Congressman Dave Camp (R-Mi), Chairman of the Committee on Ways and Means, has announced that the Committee will hold the second of two hearings on how accounting rules cause different types of businesses – specifically, publicly-traded and closely-held businesses – to evaluate tax policy choices differently. Whereas a previous hearing focused on financial accounting rules and publicly-traded companies, this hearing will focus on the special challenges faced by small and closely-held businesses that are less concerned with financial accounting rules but must confront tremendous complexity in dealing with tax accounting and various choice of entity regimes.   The hearing will take place on Wednesday, March 7, 2012 in room 1100 of the Longworth House Office Building at 10:00 a.m.

 

BACKGROUND:

 

    Unlike publicly-traded companies, closely-held companies often rely less on Generally Accepted Accounting Principles (“GAAP”) to report information to owners and creditors, although there are exceptions.  Instead, closely-held entities tend to focus almost exclusively on how tax policy changes affect cash flows. Closely-held companies, face their own set of challenges with regard to tax complexity and uncertainty.  These challenges range from compliance with complicated rules on inventory  accounting and cost recovery to numerous sets of tax rules governing different business forms. 

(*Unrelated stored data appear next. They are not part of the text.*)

When Al on Si's site next to interstitial F in alpha-quartz SiO2 (P3221) (charge +1, spin 1/2, about C1 symmetry, nucleus: O with 1 Si at 1.66 Å and 1 Al at 1.74 Å, with the most spin) is calculated with HSE06 hybrid DFT (remark: a lower, rearranged state exists; HSE06, which gave the structure, may spread the hole too far; the sign means little, as η is near 1), the oxygen-17 quadrupole coupling constant (QCC) is -8.26 MHz and the electric field gradient asymmetry parameter is 0.95.
We ran r²SCAN on HSE06 geometries on a vacancy of O in monoclinic HfO2 (P21/c) (charge +1, spin 1/2, on the O site with 3 Hf at a mean 2.08 Å, about C1 symmetry, nucleus: O with 4 Hf at 2.11 to 2.31 Å, 4.41 Å from the atom with the most spin) and found that its oxygen-17 quadrupole coupling constant (QCC) is -0.85 MHz and its Voronoi spin population of the atom is 0.066 electrons.
We ran r²SCAN on HSE06 geometries on Zr on Al's site in α-Al2O3 (R-3c) (charge -1, spin 1, about C3 symmetry, nucleus: O with 4 Al at 1.84 to 2.00 Å, 3.2 Å from the atom with the most spin, mean of 3 alike) and found that its oxygen-17 quadrupole coupling constant (QCC) is 2.11 MHz and its Voronoi spin population of the atom is 0.022 electrons.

DFT-PBE gives a V_Nb[0] center in ordered Ta₀.₅Nb₀.₅N in Pmm2 (32-atom supercell, elemental reference states) a formation energy of 3.44 eV.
Sr6SeTe5 (C2/m, #12) by HSE06 → E_form -2.0 eV atom⁻¹
BaMgPt2In (I-4m2, #119) by LDA → density of electronic states g(E) within roughly 0.4 eV on either side of the Fermi level 0.469 states/eV per atom
Zr5Cu3 (P4/mmm, #123), point defect O_i×, Zr-rich environment, 32 atoms per supercell by MACE-MPA-0 (machine-learned potential) (remark: doubtful: a label or description may not fit the structure that was computed) → formation energy E_f -4.4 eV
CdZn5O6 (Cm), neutral Zn vacancy (site 2 of 5), 24-atom cell, from the pure elements by HSE06 (remark: doubtful: it includes the strain energy of another functional's geometry) → formation energy E_f 6.6 eV
Mg2Ga (P-62m), (10-10) surface, 14.0 Å film by PBEsol → computed VBM–CBM gap 0.0 eV
MgIn4Ga4 (I4/mmm, #139), point defect H_i×, supercell size: 27 atoms by r2SCAN+SOC → density of electronic states g(E) within roughly 0.4 eV on either side of the Fermi level 0.375 states/eV per atom
MgCd2Zn3O6 (P31m, #157) by SevenNet-0 (machine-learned potential) → cell volume per atom 14 Å3/atom
copper aluminum diselenide (P42/m, #84), (101) face, 12.5 Å thick film by r2SCAN+D3(BJ) → electron affinity (EA) 3.6 eV
MgIn9Ga2 (P4/mmm, #123), point defect Tl_Ga, 1 out of 4 by r2SCAN+D3(BJ) → density of electronic states g(E) within roughly 0.4 eV on either side of the Fermi level 0.388 states/eV per atom
Ba5Ga (P4/mmm, #123), (110) face, 11.7 Å thick film by GAM (remark: doubtful: it includes the strain energy of another functional's geometry) → E_surf 0.4 J m-2
Cs2YbCl4 (I4/mmm, #139) by PET-OMat-S (machine-learned potential) → bulk modulus 16 GPa
VZn7 (Fm-3m, #225), point defect Hg_Zn (next to 12 Zn), 1 out of 28 by LDA (remark: doubtful: it includes the strain energy of another functional's geometry) → ΔE_sub 1.0 eV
amorphous InGaZnO4 (cooled at 3 K/ps), Ga atom (with a share of the trapped electrons; neighbours O at 1.94, 1.94 and 1.96 Å; nearest metal Zn at 2.44 Å; 1.39 Å from the defect) at an O vacancy (charge 0; the missing O was bonded to 1 Ga and 2 Zn; nearest metals Ga at 1.4 Å, Zn at 1.8 Å, Zn at 1.9 Å, Ga at 2.9 Å and Ga at 3.0 Å) by LAK ΔSCF on r²SCAN geometries (remark: not checked against measurements; a learned potential made the glass) → Ga 2p core-level binding energy shift relative to the Ga average in the defect-free film -0.61 eV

Calculated properties

1. Lu4 S1 Te5 (#6): DFT (PBEsol) (remark: doubtful) static relative permittivity 17.7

When orthorhombic nickel arsenate is calculated with r²SCAN+U, by a search for non-collinear orders, the M_tot (noncollinear) is 0.00 μB per formula unit.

Simulation summary

When NdCsS2 (P63/mmc) ((0001) in-plane biaxial strain of +1.5%) is calculated with DFT (PBEsol), the net spin moment is 0.75 μ_B/atom.
We ran PBEsol+SOC on MgMnNi4Au2N2 (I4/mmm) (remark: not the ground state) and found that its net spin moment is 0.36 μ_B/atom.
We ran DFT (LDA) on Ni3Rh2 (Immm) ((100) in-plane biaxial strain of -1.5%, no out-of-plane cell relaxation) and found that its net spin moment is 0.00 μ_B/atom.
In the lab, AlFe2B2 (Cmmm) shows a net moment of 0.48 μB/atom (at 2 K, by magnetometry, on a single crystal). When AlFe2B2 MAB phase is calculated with DFT (LDA), the net spin moment is 0.55 μ_B/atom.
Compound  Symmetry  System  Method  Remark  Result
benzaldehyde adsorbed on α-cristobalite SiO2(101) with 2.4 OSiMe3 and 2.4 OH per nm²  -  associative (non-dissociative) adsorption at 0.61 nm⁻²  RPBE-D3//r2SCAN+rVV10  not checked against measurements; distant slab atoms move, so it may depend on the cell's size; one of several forms of this termination; at best metastable, as a reacted form is lower in r2SCAN+rVV10  E_ad (negative values indicate attraction to the surface) -0.69 eV
an isolated pair of neutral K and Sr atoms  -  lowest electronic state found, head-on collision, by centre-of-mass energy  scalar-relativistic r2SCAN  not checked against measurements  classical turning point at 1 eV 2.851 Å; classical turning point at 3 eV 2.294 Å; classical turning point at 10 eV 1.824 Å; classical turning point at 30 eV 1.458 Å; classical turning point at 100 eV 1.097 Å; classical turning point at 300 eV 0.815 Å
Si2N2O  Cmc21  Cu on Si's site, charge -1, spin 1, about C1 symmetry, nucleus: Cu with 1 O at 1.82 Å and 3 N at 1.87 to 1.91 Å, part of the defect and with the most spin  DD-PBE0 on HSE06 geometries  transition-metal guests' couplings missed their lab check; much of the isotropic part may be the PAW potential's error; the orbital term is left out, and may be large  isotropic hyperfine coupling constant a_iso for ⁶³Cu -233 MHz
gaseous Nb(NtBu)H2  -  name: (tert-butylimido)dihydridoniobium  CCSD(T)//ωB97X-D3(BJ)  not checked against measurements  IP_vert 7.05 eV; EA_vert 0.49 eV; EA_adiab 1.07 eV; VDE (anion) 1.45 eV
CaNi2Ge2  I4/mmm  r2SCAN structure  LAK + Boltzmann transport with a constant mean free path  the same calculation in r2SCAN missed its lab check  n_H(295 K) from the magnitude of the mean Hall coefficient 13.2 ×10²² cm⁻³; carrier Hall mobility normalised to a mean free path of 1 nm at 295 K 0.483 cm2/V·s
interstitial H in a non-crystalline In-Ga-Zn mixed oxide (In:Ga:Zn = 1:2:1 by moles of metal)  -  model 5 (171 atoms/cell), Fermi level at E_C, reservoir ½H2  r²SCAN  a learned potential made the glass; the activation energy is too high, to judge by measurements  sum of the lowest formation energy and the long-range migration barrier, charge +1 0.33 eV
amorphous In-Ga-Zn-O (In:Ga:Zn = 2:1:2)  -  Zn atom (bonded to 4 O at 1.86 to 2.11 Å), pristine, quenched model 4  r2SCAN with semicore states  such values missed their lab check; a learned potential made the glass  ⁶⁷Zn quadrupolar coupling constant C_Q -25.2 MHz
gaseous GeF3  -  name: trifluorogermyl radical  ωB97M-V without VV10//ωB97X-D3(BJ)  not checked against measurements  rotationally averaged electronic polarisability in the static limit 4.41 Å³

Task: estimate the HSE06 result for a (001) film of Sc3Zr2Co2 (about 15 Å thick (on the ordered crystal's own axes)).
Answer: density of states within about 0.2 eV of the Fermi level 0.955 states/eV per atom

Task: estimate the r2SCAN+rVV10 result for a 2D sheet of 2H-vanadium disulfide (4 layers thick).
Answer: density of states within about 0.2 eV of the Fermi level 0.151 states/eV per atom, spin polarisation near the Fermi level -53.06 % and largest spin moment on one atom 1.018 μB

Q: What does r2SCAN give for the (110) surface plane of tungsten dioxide [#225] (6.9 Å slab)?
A: The density of states within about 0.2 eV of the Fermi level is 0.657 states/eV per atom.

Q: What does r2SCAN give for the (110) surface plane of AuInSb [#216] (4.7 Å slab)?
A: The density of states within about 0.2 eV of the Fermi level is 0.439 states/eV per atom.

Formula	Symmetry	Case	Theory	Remark	Result
Ti3Ga3Al2	Pmmm, no. 47	-	HSE06	-	volume 15.6 Å³ per atom
TiCrNb16	C2/m, no. 12	-	r²SCAN	-	density 8.325 g/cm³; mean distance to the nearest neighbour 2.785 Å; lattice constant a 10.36 Å; lattice constant b 9.819 Å; lattice constant c 6.573 Å; β of the conventional cell 108.8 °
Na6CrFeSi2C2O14	Pm, no. 6	applied [010]–[100] shear of +2.25%	r²SCAN+rVV10	not the ground state	magnetic moment 0.31 μB per atom
MnRhPtNi	Pmmm, no. 47	-	OFR2	doubtful: it includes the strain energy of another functional's geometry	formation energy -0.23 eV per atom
La4PSe3	I4/mmm	-	PBEsol	without LO-TO splitting	highest zone-center phonon 258 cm⁻¹
Ba2AlGaSn2H2	P3m1, no. 156	uniaxially strained by +0.75% along [0001]	GLLB-SC	-	hole mass (harmonic mean over directions) 0.107 m_e
Rh2Al2Si	P-3m1, no. 164	-	HSE06	-	lowest optical phonon at the zone centre (negative if imaginary) 194.6 cm⁻¹
LiHfRhGe	F-43m, no. 216	-	vdW-DF-C09	-	bulk modulus 149 GPa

crystal	system	functional	remark	¹⁷O NMR quadrupolar coupling parameter C_Q [MHz]
amorphous InGaZnO4 (cooled at 270 K/ps)	O atom (bonded to 1 In, 1 Ga and 1 Zn at 1.84 to 2.09 Å), defect-free, quenched sample 1	r2SCAN with semicore states	such values missed their lab check; a learned potential made the glass	-5.71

Formula	Space group	Case	Functional	Strain energy per atom [meV atom⁻¹]	Longitudinal stress in uniaxial tension (+) or compression (−) [GPa]
Sr3HfTiO7	I4mm	under uniaxial strain of +1.5% in the [001] direction	PBEsol	2.073	3.373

Crystal	System	Method	Remark	¹¹⁵In nuclear quadrupole coupling constant (C_Q) [MHz]
InGaZnO₄ in a low-density amorphous state at 5.24 g/cm³	In atom (bonded to 5 O at 2.07 to 2.21 Å), quenched structure 1, no defects	r²SCAN with semicore states	such values missed their lab check, which had only other elements; a learned potential made the glass	310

According to DFT-HSE06, VGeSb (space group I4mm) has a volume of 16.7 Å³ per atom.

According to GAM, SrCa2Se3 (space group P-3m1) has a volume of 29.1 Å³ per atom.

   The three major business forms from which closely-held companies must choose for federal tax purposes are C corporations, S corporations, and partnerships, although a number of other types of business entities exist to serve specific purposes.  While C corporations are subject to entity-level tax and shareholders are again subject to tax on dividends and capital gains, S corporations and partnerships are “pass-through” entities that do not pay entity-level tax – rather partners and shareholders pay tax on their share of the entity’s income on their individual tax returns (and therefore under the individual rate schedule).  Companies must choose to operate under one of these regimes, and the choice can have significant tax consequences.  Many commentators recommend modifications to the choice of entity rules to reduce the potential distortions introduced by such rules – with ideas ranging from consolidating existing pass-through rules into a “unified pass-through regime”,  making it easier for closely-held C corporations to convert to pass-through status, or even subjecting some existing pass-through entities to double taxation as C corporations.  On the other hand, tax reform proposals that create too large a spread between the top corporate rate and the top individual rate risk exacerbating these distortions rather than reducing them.